The ESR and DCR are mostly dependent on the package size of the component itself and thus determined entirely experimentally. They are usually on the datasheet and they are one of the deciding factors that goes into choosing the component that goes on the circuit board.
Theoretical design of an SMPS is not the greatest idea since they are so fragile. Theoretical design just doesn't take everything into account properly such as temperature, altitude, frequency, and so many other things.
There is no industry standard as far as I know. You should not need to be too concerned by the current density in the copper. What is important to you as a designer is the DC resistance of the inductor as this will give losses resulting in heat dissipation in your inductor, a too high series resistance and it will get hot !
Another VERY IMPORTANT, perhaps even MORE IMPORTANT property of the inductor is the saturation current. What current can it handle ? If the current rises above this value, the magnetic core of the inductor will saturate and the inductor will start to behave like a (low-value) resistor. The inductor will not be able to store more magnetic energy.
Usually and fortunately if you select an inductor with a sufficiently high saturation current, the copper windings will be able to handle that current :-)

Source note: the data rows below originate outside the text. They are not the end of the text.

Neural-network predictions for possibly hypothetical materials.

At the ML-DFT-r2SCAN level, HoRh2 (Fd-3m) shows an imaginary part of the interband dielectric function at 5 eV of 7.21.
According to ML-DFT-r2SCAN, La2Pt9Zn (Cmmm) has an imaginary part of the interband dielectric function at 5 eV of 7.06.
According to ML-r2SCAN+rVV10, Sr2Zn (I4/mmm, tetragonal) has an imaginary part of the interband dielectric function at 5 eV of 2.79.
At the ML-DFT-r2SCAN level, ZrZn5 (Cmcm) shows an imaginary part of the interband dielectric function at 5 eV of 10.1.
At the ML-DFT-r2SCAN level, CaPt5Au2 (Fmmm, orthorhombic) shows an imaginary part of the interband dielectric function at 5 eV of 5.54.
According to ML-DFT-r2SCAN, YSc2AlCo21B10 (Ima2, orthorhombic) has an imaginary part of the interband dielectric function at 5 eV of 8.33.
According to ML-DFT-r2SCAN, Mg5Cu10Si16 (F-43m) has an imaginary part of the interband dielectric function at 5 eV of 8.5.
At the ML-DFT-r2SCAN level, IrAg2Ca5 (Pbam, orthorhombic) shows an imaginary part of the interband dielectric function at 5 eV of 3.19.
At the ML-DFT-r2SCAN level, Hf4RhN2 (Cmcm) shows an imaginary part of the interband dielectric function at 5 eV of 8.27.
At the ML-DFT-r2SCAN level, Ta5GaSn2 (I4/mcm, tetragonal) shows an imaginary part of the interband dielectric function at 5 eV of 11.4.
At the ML-DFT-r2SCAN level, Mg2Zn2Cu (P4/mbm, tetragonal) shows an imaginary part of the interband dielectric function at 5 eV of 2.18.
At the ML-DFT-r2SCAN level, Sc2AsAu4Al (R-3m, rhombohedral) shows an imaginary part of the interband dielectric function at 5 eV of 7.69.
According to ML-DFT-r2SCAN, Ca2CuGe3 (Fmmm, orthorhombic) has an imaginary part of the interband dielectric function at 5 eV of 7.18.
At the ML-DFT-r2SCAN level, PrGa3 (R-3m) shows an imaginary part of the interband dielectric function at 5 eV of 7.61.
According to ML-DFT-r2SCAN, ZrCu3Al2 (P6/mmm, hexagonal) has an imaginary part of the interband dielectric function at 5 eV of 9.7.
At the ML-DFT-r2SCAN level, Ni6AlLa2 (P6/mmm) shows an imaginary part of the interband dielectric function at 5 eV of 6.49.
According to ML-DFT-r2SCAN, ScPtAuIn (F-43m) has an imaginary part of the interband dielectric function at 5 eV of 9.2.
According to ML-DFT-r2SCAN, TeGa13 (Fm-3c) has an imaginary part of the interband dielectric function at 5 eV of 3.27.
At the ML-DFT-r2SCAN level, HfFe5Nb6 (Immm) shows an imaginary part of the interband dielectric function at 5 eV of 12.9.
At the ML-DFT-r2SCAN level, Ru4AuZn2Sn (P4/mmm, tetragonal) shows an imaginary part of the interband dielectric function at 5 eV of 6.81.
At the ML-DFT-r2SCAN level, HfTa4Nb2 (Ama2, orthorhombic) shows an imaginary part of the interband dielectric function at 5 eV of 12.5.
According to ML-DFT-r2SCAN, BaCu9Ge2 (P1, triclinic) has an imaginary part of the interband dielectric function at 5 eV of 5.98.
According to ML-DFT-r2SCAN, MnNiSb2 (P-3m1, trigonal) has an imaginary part of the interband dielectric function at 5 eV of 8.26.
According to ML-DFT-r2SCAN, Y3Ir5Rh4W6 (P4/mmm, tetragonal) has an imaginary part of the interband dielectric function at 5 eV of 12.4.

A really great walk-through on DC-DC converter (Buck topology specifically) design calculations can be found at this Microchip Technology's web seminar slideshow. The seminar covers these important topics:
You need to know things like the input voltage, intended output voltage, acceptable input and output ripple voltage for your system/converter IC, and current requirements, as well as the switching frequency of your DC-DC converter IC.